_Exercise description:_ Where the line containing "InGaNAs; Pmm2; -;" appears in the records below, begin there and output each line verbatim through the last line.

_Material for this exercise:_
----

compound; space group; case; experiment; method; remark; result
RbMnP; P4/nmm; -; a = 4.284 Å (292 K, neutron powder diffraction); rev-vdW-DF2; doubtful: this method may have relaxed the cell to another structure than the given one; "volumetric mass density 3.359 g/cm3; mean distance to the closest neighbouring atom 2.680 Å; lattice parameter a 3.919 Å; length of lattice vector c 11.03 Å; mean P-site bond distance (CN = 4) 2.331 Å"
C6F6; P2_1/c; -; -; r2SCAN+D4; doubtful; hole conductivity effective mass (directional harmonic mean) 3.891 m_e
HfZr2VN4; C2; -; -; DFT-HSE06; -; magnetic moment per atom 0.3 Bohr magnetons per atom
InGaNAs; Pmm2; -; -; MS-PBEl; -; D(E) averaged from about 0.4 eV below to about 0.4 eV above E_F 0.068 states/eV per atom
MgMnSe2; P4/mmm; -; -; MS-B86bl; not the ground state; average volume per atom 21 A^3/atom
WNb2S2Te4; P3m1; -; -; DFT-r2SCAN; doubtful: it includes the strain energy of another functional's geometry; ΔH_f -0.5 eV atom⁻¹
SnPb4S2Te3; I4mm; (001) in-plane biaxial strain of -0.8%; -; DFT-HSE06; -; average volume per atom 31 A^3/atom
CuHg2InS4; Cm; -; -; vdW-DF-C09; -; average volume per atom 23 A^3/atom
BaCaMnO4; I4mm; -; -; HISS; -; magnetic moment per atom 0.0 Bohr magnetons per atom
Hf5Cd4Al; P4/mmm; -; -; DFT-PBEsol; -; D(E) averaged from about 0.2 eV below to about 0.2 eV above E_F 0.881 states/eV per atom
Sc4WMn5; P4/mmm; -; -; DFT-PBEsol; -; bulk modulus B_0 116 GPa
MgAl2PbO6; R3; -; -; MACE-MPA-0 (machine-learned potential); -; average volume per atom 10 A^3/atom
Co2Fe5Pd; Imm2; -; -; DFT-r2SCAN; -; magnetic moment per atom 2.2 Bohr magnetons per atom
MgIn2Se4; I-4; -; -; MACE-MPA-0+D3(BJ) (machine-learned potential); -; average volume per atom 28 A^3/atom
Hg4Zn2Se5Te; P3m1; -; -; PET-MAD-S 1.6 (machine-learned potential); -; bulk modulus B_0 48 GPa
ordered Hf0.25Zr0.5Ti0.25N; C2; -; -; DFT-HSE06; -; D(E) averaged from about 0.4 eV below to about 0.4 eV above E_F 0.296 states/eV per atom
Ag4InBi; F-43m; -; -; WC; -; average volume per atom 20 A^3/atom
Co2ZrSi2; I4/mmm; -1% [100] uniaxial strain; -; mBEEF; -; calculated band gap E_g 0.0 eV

----

_Answer for the task:_
InGaNAs; Pmm2; -; -; MS-PBEl; -; D(E) averaged from about 0.4 eV below to about 0.4 eV above E_F 0.068 states/eV per atom
MgMnSe2; P4/mmm; -; -; MS-B86bl; not the ground state; average volume per atom 21 A^3/atom
WNb2S2Te4; P3m1; -; -; DFT-r2SCAN; doubtful: it includes the strain energy of another functional's geometry; ΔH_f -0.5 eV atom⁻¹
SnPb4S2Te3; I4mm; (001) in-plane biaxial strain of -0.8%; -; DFT-HSE06; -; average volume per atom 31 A^3/atom
CuHg2InS4; Cm; -; -; vdW-DF-C09; -; average volume per atom 23 A^3/atom
BaCaMnO4; I4mm; -; -; HISS; -; magnetic moment per atom 0.0 Bohr magnetons per atom
Hf5Cd4Al; P4/mmm; -; -; DFT-PBEsol; -; D(E) averaged from about 0.2 eV below to about 0.2 eV above E_F 0.881 states/eV per atom
Sc4WMn5; P4/mmm; -; -; DFT-PBEsol; -; bulk modulus B_0 116 GPa
MgAl2PbO6; R3; -; -; MACE-MPA-0 (machine-learned potential); -; average volume per atom 10 A^3/atom
Co2Fe5Pd; Imm2; -; -; DFT-r2SCAN; -; magnetic moment per atom 2.2 Bohr magnetons per atom
MgIn2Se4; I-4; -; -; MACE-MPA-0+D3(BJ) (machine-learned potential); -; average volume per atom 28 A^3/atom
Hg4Zn2Se5Te; P3m1; -; -; PET-MAD-S 1.6 (machine-learned potential); -; bulk modulus B_0 48 GPa
ordered Hf0.25Zr0.5Ti0.25N; C2; -; -; DFT-HSE06; -; D(E) averaged from about 0.4 eV below to about 0.4 eV above E_F 0.296 states/eV per atom
Ag4InBi; F-43m; -; -; WC; -; average volume per atom 20 A^3/atom
Co2ZrSi2; I4/mmm; -1% [100] uniaxial strain; -; mBEEF; -; calculated band gap E_g 0.0 eV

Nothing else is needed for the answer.